Bernstein is a gratifying subject because he lived so many different lives and careers simultaneously. He was a most remarkable conductor, pianist, composer, educator, humanist and political activist. There are still a great many people around that can talk about the different aspects of his character and his many talents. On YouTube you can find a seemingly endless amount of concerts conducted by the maestro. Many of his best educational programmes that he recorded for American TV are also available online. No, Bernstein is far from forgotten, but some of his compositions deserve to be played more often. And who better than Marin Alsop to look after his compositional legacy? Alsop was a protégé of Bernstein, but of course she is also a marvelous conductor in her own right. She has been the Music Director of the Baltimore Symphony Orchestra (BSO) since 2007 and this was their debut concert at the Proms. Alsop is much loved by Proms audiences (having conducted The Last Night of the Proms twice) and the welcome she received while walking to the conductor’s rostrum was thunderous.
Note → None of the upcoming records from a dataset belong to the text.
Simulation summary

formula  case  theory  remark  adsorbate-induced VL shift vs. the surface before adsorption [eV]
α-cristobalite SiO2(101) with 4.9 single silanols per nm²  intact adsorbed CH2, coverage 0.61 per nm²  r²SCAN on r²SCAN+rVV10 geometries  at best metastable, as a reacted form is lower  -0.20
Cl-terminated Si(100)-(2×1) (one Cl per dimer atom)  reacted CF2 (inserted into a surface Si-Si bond), surface concentration Γ = 0.85 nm⁻²  r²SCAN on r²SCAN+rVV10 geometries  other products may be lower  0.14
bare amorphous InGaZnO4  reacted ZrCp(NMe2)3 (split into C9H17N2Zr (on O and Zn) and C2H6N (on Ga)), coverage 0.86 per nm²  r²SCAN on r²SCAN+rVV10 geometries  one small patch, and a learned potential made the glass; other products may be lower  -1.79
ZrO2(-111) (monoclinic, hydroxylated, bridging OH at 4.5 nm⁻²)  reacted H2S (split into SH (on Zr) and H (on O)), surface concentration Γ = 0.75 nm⁻²  r²SCAN on r²SCAN+rVV10 geometries  other products may be lower  0.14
AlN(0001), with OH on three in four of the top Al atoms and H2O on the rest  reacted HfCl4 (split into Cl3Hf (on O) and Cl (with no bond to the surface)), coverage 1.00 per nm²  r²SCAN on r²SCAN+rVV10 geometries  the slab has an unscreened polarization field; the surface is metastable, as it has a lower form; other products may be lower  1.79
bare α-Al2O3(0001)  reacted SiI4 (split into I3Si (on Al and O) and I (on Al)), coverage 0.73 per nm²  r²SCAN on r²SCAN+rVV10 geometries  other products may be lower  0.18
bare β-Si3N4(0001)  intact adsorbed pyridine, coverage 0.67 per nm²  r²SCAN on r²SCAN+rVV10 geometries  the surface is metastable, as it has a lower form  -0.45
bare Ge(100), with buckled dimers (p(2×2))  reacted O3 (split into O (on Ge) and O2 (on Ge)), coverage 0.78 per nm²  r²SCAN on r²SCAN+rVV10 geometries  other products may be lower  0.33
monoclinic HfO2(-111) hydroxylated to 2.3 bridged and 2.3 terminal OH groups/nm²  adsorbed product of the step O-H* + HfCl4 → O-HfCl3* + HCl, surface concentration Γ = 0.76 nm⁻²  r²SCAN on r²SCAN+rVV10 geometries  the product may have lower forms  0.71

DFT results

CdRuPdIn (F4̄3m, cubic), on the lattice of MgRuPdIn by WC -> density of states within about 0.2 eV of the Fermi level 0.440 states/eV per atom, mean Fermi velocity 4.994 10⁵ m/s
double perovskite Ba₂ScSbO₆ by DFT-PBEsol -> lowest optical phonon at the zone centre (negative if imaginary) 102.1 cm⁻¹, mean electronic relative permittivity 4.610, long-wavelength refractive index (mean over directions) 2.147, birefringence (extraordinary less ordinary index) 0.000
Hf₂ZrIr₆Pt₃ (C2/m, monoclinic), +0.75% biaxial strain in the (001) plane by DFT-r2SCAN -> volume 16 Å³ per atom
Fr₂S₃ (Cmc2₁, orthorhombic) by r2SCAN+D3(BJ)-ATM+SOC -> volume 36 Å³ per atom
NaPS (P2₁/m, monoclinic) by optPBE-vdW -> lowest optical phonon at the zone centre (negative if imaginary) -65.93 cm⁻¹
Y₃Au₂Ga (P4/mmm, tetragonal) by mBEEF -> volume 23 Å³ per atom
NiPtF6 (R-3), +0.75% biaxial strain in the (10-10) plane by DFT-r2SCAN -> net moment 0.2 μB per atom [measured: unstrained NiPtF6 (LiSbF6 type, R-3): saturation moment per atom = 0.136 μB (4.2 K, magnetization vs 1/H)]
Ga4Al3Sb4As3 (R3m) by DFT (LDA) -> volume 25 Å³ per atom
NbW (Cmmm, orthorhombic), at 5 GPa by DFT-PBEsol -> volume 16 Å³ per atom
V₃In (Pm3̄n, cubic), at 6 GPa by DFT-r2SCAN -> lattice constant a 4.885 Å, density 7.624 g/cm³, mean distance to the nearest neighbour 2.515 Å, mean distance from the V site to its 14 nearest neighbours 2.839 Å
SnGe6C (R3m) by DFT (LDA) -> volume 20 Å³ per atom
Ti₂Al₅Ag (Amm2, orthorhombic) by LAK -> density of states within about 0.4 eV of the Fermi level 0.416 states/eV per atom, spin polarisation near the Fermi level -0.12 %, largest spin moment on one atom 0.358 μB
Hf₂Mo (P3̄m1, trigonal) by rev-vdW-DF2 -> theoretical band gap 0.0 eV
Sr₃SeTe₂ (P3̄m1, trigonal) by MACE-MPA-0 (machine-learned potential) -> elastic constant C44 28.06 GPa, Poisson's ratio (Hill average) 0.238, longitudinal speed of sound in a polycrystal 3.727 km/s, transverse speed of sound in a polycrystal 2.185 km/s, elastic Debye temperature 219.2 K
alpha-V₂O₅, +1.5% uniaxial strain along [010] by MACE-MPA-0 (machine-learned potential) (remark: doubtful: it relaxed to a cell whose proportions differ from the given one's by over 8%) -> energy relative to the unstrained cell 0.923 meV/atom, uniaxial stress, positive in tension 1.394 GPa
CuAl₄ (R3̄m, rhombohedral) by DFT-HSE06 -> lowest optical phonon at the zone centre (negative if imaginary) 95.23 cm⁻¹
ScGaAl (Pmma, orthorhombic) by DFT-r2SCAN -> density of states within about 0.2 eV of the Fermi level 0.363 states/eV per atom
LaSeO₃F (P2₁/m, monoclinic) by DFT (LDA) -> energy of formation -2.5 eV per atom
Ca₄YScTe₆ (C2/m, monoclinic) by DFT-PBEsol -> density of states within about 0.4 eV of the Fermi level 0.418 states/eV per atom, shear modulus (Hill average) 29.22 GPa, Young's modulus (Hill average) 73.03 GPa, Poisson's ratio (Hill average) 0.250, longitudinal speed of sound in a polycrystal 4.165 km/s, transverse speed of sound in a polycrystal 2.405 km/s
FePtNi (I4mm, tetragonal), +0.8% biaxial strain in the (110) plane by SCAN -> net moment 1.4 μB per atom
SrNiSi (P4/nmm, tetragonal) by MACE-MPA-0 (machine-learned potential) -> bulk modulus 41 GPa
ZnTiO₃ (Cmc2₁, orthorhombic) by optB86b-vdW -> energy of formation -2.5 eV per atom [measured: ZnTiO3 (R-3): formation enthalpy = -309.1 kcal/mol (298 K)]
LaAgCuAl₃ (P6̄m2, hexagonal), on the lattice of LaAgCuZn3 by DFT-PBEsol -> resistivity from phonons at 300 K (in the basal plane) 14.52 μΩ cm, resistivity from phonons at 300 K (along c) 17.62 μΩ cm, electron-phonon coupling constant λ 0.243, electrons' mean free path at 300 K 13.41 nm
Ba₆HfO₈ (Fm3̄m, cubic) by DFT-PBEsol -> energy of formation -2.9 eV per atom
W₂Mo₄RuIr (Pmmm, orthorhombic) by DFT-HSE06 (remark: doubtful: it includes the strain energy of another functional's geometry) -> energy of formation 0.0 eV per atom
LiAlS2 (I-42d) by DFT-PBEsol -> volume 20 Å³ per atom
GaAlPSb (P4̄m2, tetragonal), at 4.5 GPa by DFT-r2SCAN -> volume 23 Å³ per atom
MoCo₂Au₂ (P3̄m1, trigonal) by DFT-PBEsol -> volume 14 Å³ per atom
Ba₂Ag₂SeTeF₂ (P4mm, tetragonal), +1.5% biaxial strain in the (100) plane by DFT-HSE06 -> lattice constant c 9.817 Å, density 6.244 g/cm³, mean distance to the nearest neighbour 2.744 Å, shortest distance from Ba to its first shell of neighbours 2.643 Å, longest distance from Ba to its first shell of neighbours 2.715 Å, strain normal to the (100) plane -0.979 %
NbRu₂Pt (P4/mmm, tetragonal), +3.38% shear strain between [100] and [001] by DFT-PBEsol (remark: without LO-TO splitting) -> top optical phonon 227 cm⁻¹
Sc₄Pd₃PtBi₄ (P4̄3m, cubic) by DFT-PBEsol -> energy of formation -0.9 eV per atom
HfFeS2 (P-31m) by AM05+SOC (remark: not the ground state) -> density of states within about 0.4 eV of the Fermi level 0.791 states/eV per atom, largest spin moment on one atom 2.757 μB, largest orbital moment on one atom, in size 0.112 μB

Computed values

orthorhombic GeSe; DFT (LDA); average volume per atom 21.6 Å³ per atom; vs lab value: volume = 22.57 Å³/atom (diffraction)
TiNbO4 (space group Pmn21); MACE-MPA-0 (machine-learned potential); wavenumber of the lowest-lying optical phonon at the Brillouin zone centre (negative if imaginary) 45.68 cm⁻¹
W2Mo2SSe7 (space group Pm); DFT-r2SCAN; theoretical minimum direct band gap 1.228 eV
Pb2SrCl6 (space group I4/mmm), on the lattice of Pb2CaCl6; HSE06@PBE; theoretical band-gap energy 3.95 eV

Simulation summary

Cd3ZnS4 (P-43m), neutral S vacancy by r²SCAN+rVV10 => vacancy-induced change in total magnetic moment 0.00 μ_B
Zr5Se2S4(131) slab (C2/m, No. 12) by r²SCAN => surface energy 0.6 J/m²
LaRh3 (P63/mmc), (0001) surface by the study of adsorption in HSE06 (starting from r²SCAN's structures) => HSE06 ΔE_ads(H) -0.834 eV
Hf2AsTe2 (R-3m, No. 166) by GGA-PBEsol => volume per atom 25 Å³/atom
formula & symmetry & case & method & remark & result \\
\hline
monoclinic IGZO & No. 10 & Zn–Ga defect pair (Zn$_\text{Ga}$–Ga$_\text{Zn}$), Ga and Zn ordered in rows, charge 0, atom: Zn with 5 O at 1.97 to 2.44 Å, part of the defect & r2SCAN & - & ground-state partial charge on zinc from Bader analysis 1.32 e; Bader charge difference Δq of Zn (defective minus pristine crystal) -0.01 e \\
(0001) face of wurtzite-structure ZnO after hydroxylation, carrying 5.6 OH bridges per nm² & - & surface Zn atom (bonded to 3 O; 1.6 Å below the adsorbate-free surface's top heavy atom; one of 2 alike) beside intact adsorbed aniline, θ = 0.92 nm⁻² & r2SCAN on r2SCAN+rVV10 geometries & the slab has an unscreened polarization field; a bond of the surface opens & initial-state Bader charge of Zn (no core hole) 1.22 e; Bader charge of Zn with the core hole (hole charge included) 1.78 e \\
sapphire (alumina) & - & vacancy–Zn defect pair (V$_\text{O}$–Zn$_\text{Al}$), charge +1, atom: Zn with 5 O at 1.91 to 2.10 Å, part of the defect & r2SCAN & - & ground-state partial charge on zinc from Bader analysis 1.29 e \\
{"formula": "melt-quenched amorphous InGaZnO4 (quench rate 270 K/ps)", "case": "O atom (bonded to 1 In, 1 Ga and 1 Zn at 1.80 to 2.11 Å), no defects, quench #7", "xc": "LAK on r2SCAN geometries", "remark": "such values missed their lab check; a learned potential made the glass", "¹⁷O NMR quadrupolar coupling parameter C_Q [MHz]": 3.59}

First-principles data

Q: What does r²SCAN give for the Tl2Cu2SnSe4(110) surface (space group Fmm2, No. 42) (12.0-Å-thick slab)?
A: The valence band maximum below the vacuum level is 5.3 eV.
compound  space group  functional  magnetic moment per atom [Bohr magnetons per atom]  experimental value
hexagonal Ca2ZnAl2N4  P63/mmc  r2SCAN  0.00  -
Li3AgGe  P63mc  r2SCAN+rVV10  0.00  -
hexagonal Cs3Rb3SeS2  P-62m  r2SCAN+rVV10  0.00  -
hexagonal NaCa2Al3Si3  P-62m  r2SCAN  0.00  -
monoclinic AgSnF8  C2/c  r2SCAN  0.00  -
AgGaO2  I-42d  HSE06  0.00  -
tetragonal HfFe8Al4  I4/mmm  r2SCAN  1.44  -
alpha-salt of tartar  P63/mmc  PBE  0.00  -
B20 manganese silicide  -  PBE  0.49  saturation moment per atom 0.2 μB (B20, spontaneous moment per Mn; helimagnetic in zero field)
spinel zinc manganese oxide  -  r2SCAN  0.00  -
orthorhombic Fe2F7  Imma  r2SCAN+U  0.11  -
tetragonal Li2GeTcO5  P4/nmm  r2SCAN+rVV10  0.00  -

DFT (r2SCAN) gives Sr₃BiN [Pm3̄m, cubic] a rigidity modulus of 40.2 GPa and a Young's modulus E of 94 GPa.
DFT (r2SCAN) gives Mg₃Ru [Pm3̄m, cubic] a rigidity modulus of 44 GPa and a Young's modulus E of 110 GPa.
r2SCAN+rVV10 predicts that Tl₂SnCl₆ [Fm3̄m, cubic] has a rigidity modulus of 11.5 GPa and a Young's modulus E of 30 GPa.
DFT (r2SCAN) gives HgCd(SCN)₄ [I4̄, tetragonal] a rigidity modulus of 5 GPa and a Young's modulus E of 12 GPa.
DFT (r2SCAN) gives GdAgGe [P63mc] a rigidity modulus of 48 GPa and a Young's modulus E of 121 GPa.
DFT (r2SCAN) predicts that NpP2 [I4mm] has a rigidity modulus of 54 GPa and a Young's modulus E of 131 GPa.
DFT (r2SCAN) gives AlW₃N₆ [C2/m, monoclinic] a rigidity modulus of 226 GPa and a Young's modulus E of 550 GPa.
DFT (r2SCAN) predicts that NaCaVO₄ [Cmcm, orthorhombic] has a rigidity modulus of 38 GPa and a Young's modulus E of 97 GPa.
r2SCAN+rVV10 gives Ti(PO₄)F [C2/c, monoclinic] a rigidity modulus of 59 GPa and a Young's modulus E of 141 GPa.
DFT (r2SCAN) gives SrV₂O₆ [C2/m, monoclinic] (non-spin-polarized) a rigidity modulus of 31 GPa and a Young's modulus E of 71 GPa.
DFT (r2SCAN) predicts that Lu₃PtAu₂In₃ [P6̄2m, hexagonal] has a rigidity modulus of 50 GPa and a Young's modulus E of 130 GPa.
DFT-PBE predicts that PrFe₄Si₂ [Cmmm, orthorhombic] has a rigidity modulus of 77.2 GPa and a Young's modulus E of 185 GPa.
DFT (r2SCAN) predicts that YReIr [Imma] (no spin) has a rigidity modulus of 67 GPa and a Young's modulus E of 183 GPa.
DFT (r2SCAN) predicts that LuAgIn [P6̄2m, hexagonal] (non-spin-polarized) has a rigidity modulus of 42 GPa and a Young's modulus E of 108 GPa.
r2SCAN+rVV10 gives Ag₂Se [Pnma, orthorhombic] a rigidity modulus of 16 GPa and a Young's modulus E of 46 GPa.
DFT (r2SCAN) predicts that Nb₂Ni₂In [P4₂/mnm, tetragonal] (non-spin-polarized) has a rigidity modulus of 85 GPa and a Young's modulus E of 222 GPa.
DFT (r2SCAN) predicts that EuPdAl4 [Cmcm] has a rigidity modulus of 55 GPa and a Young's modulus E of 135 GPa.
r2SCAN+rVV10 predicts that Cs2Rb3AgAu4 [R-3m] has a rigidity modulus of 9 GPa and a Young's modulus E of 22 GPa.
DFT (r2SCAN) predicts that LiBaF3 [Pm-3m] has a rigidity modulus of 49.2 GPa and a Young's modulus E of 123 GPa. Experimentally, it has a shear modulus of 45.78 GPa (cubic, 293 K, Hill average of single-crystal elastic constants, ultrasonic pulse).
DFT (r2SCAN) gives V4NiZnB4 [Pmm2] a rigidity modulus of 176 GPa and a Young's modulus E of 424 GPa.
DFT (r2SCAN) predicts that YNi₂Ge₂ [I4/mmm, tetragonal] has a rigidity modulus of 55.4 GPa and a Young's modulus E of 145 GPa.
r2SCAN+rVV10 predicts that FeGa₂S₄ [I4̄2m, tetragonal] has a rigidity modulus of 30 GPa and a Young's modulus E of 76 GPa.
DFT (r2SCAN) predicts that ferruccite (NaBF₄) has a rigidity modulus of 13 GPa and a Young's modulus E of 32 GPa.
DFT (r2SCAN) predicts that NiSn [P63/mmc] has a rigidity modulus of 54 GPa and a Young's modulus E of 143 GPa.
r2SCAN+rVV10 gives RbCoMn₃O₈ [R3̄m, rhombohedral] a rigidity modulus of 34 GPa and a Young's modulus E of 87 GPa.
r2SCAN+U gives NiMnAl₂O₆ [R3, rhombohedral] a rigidity modulus of 134.8 GPa and a Young's modulus E of 339 GPa.
DFT (r2SCAN) predicts that YAuGe [Imm2] has a rigidity modulus of 54 GPa and a Young's modulus E of 137 GPa.
DFT (r2SCAN) gives ScOsSi [P6̄2m, hexagonal] a rigidity modulus of 127 GPa and a Young's modulus E of 312 GPa.
DFT (r2SCAN) predicts that CoSi₂ [Cmce, orthorhombic] has a rigidity modulus of 120 GPa and a Young's modulus E of 299 GPa. Experimentally, CoSi2 (Fm-3m) has a Young's modulus of 160 GPa.
DFT (r2SCAN) gives KBaZn₂As₂ [P6₃/mmc, hexagonal] a rigidity modulus of 28 GPa and a Young's modulus E of 67 GPa.
DFT (r2SCAN) predicts that LiB₄CN₃ [Cmcm, orthorhombic] has a rigidity modulus of 83 GPa and a Young's modulus E of 202 GPa.
DFT (r2SCAN) predicts that MnAlC₂ [P6₃/mmc, hexagonal] has a rigidity modulus of 163 GPa and a Young's modulus E of 391 GPa.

Bernstein's most convincing interpreters photo:Chris Christodoulou
Marin Alsop is one of Bernstein’s most convincing interpreters photo:Chris Christodoulou

The concert started out with a piece never heard before at a Prom. For Slava! A Political Overture (1977) Bernstein decided to incorporate two numbers from his musical 1600 Pennsylvania Avenue, which had tanked the previous year on Broadway. Slava was dedicated to the cellist and conductor Mstislav Rostropovich who had just become Music Director of the National Symphony Orchestra in Washington. Slava means glory or praise in Russian and it was also Rostropovich’s nickname. I am  sure this occasional piece is very political to the initiated, but the snippets of pre-recorded election speeches that are shouted over the music make no sense to me.  Apparently President Carter was in the audience at the premiere in 1977 and perhaps that is the most political aspect. This overture is perfectly loud, brash and entertaining but really quite inconsequential. I think it would have worked better as an encore.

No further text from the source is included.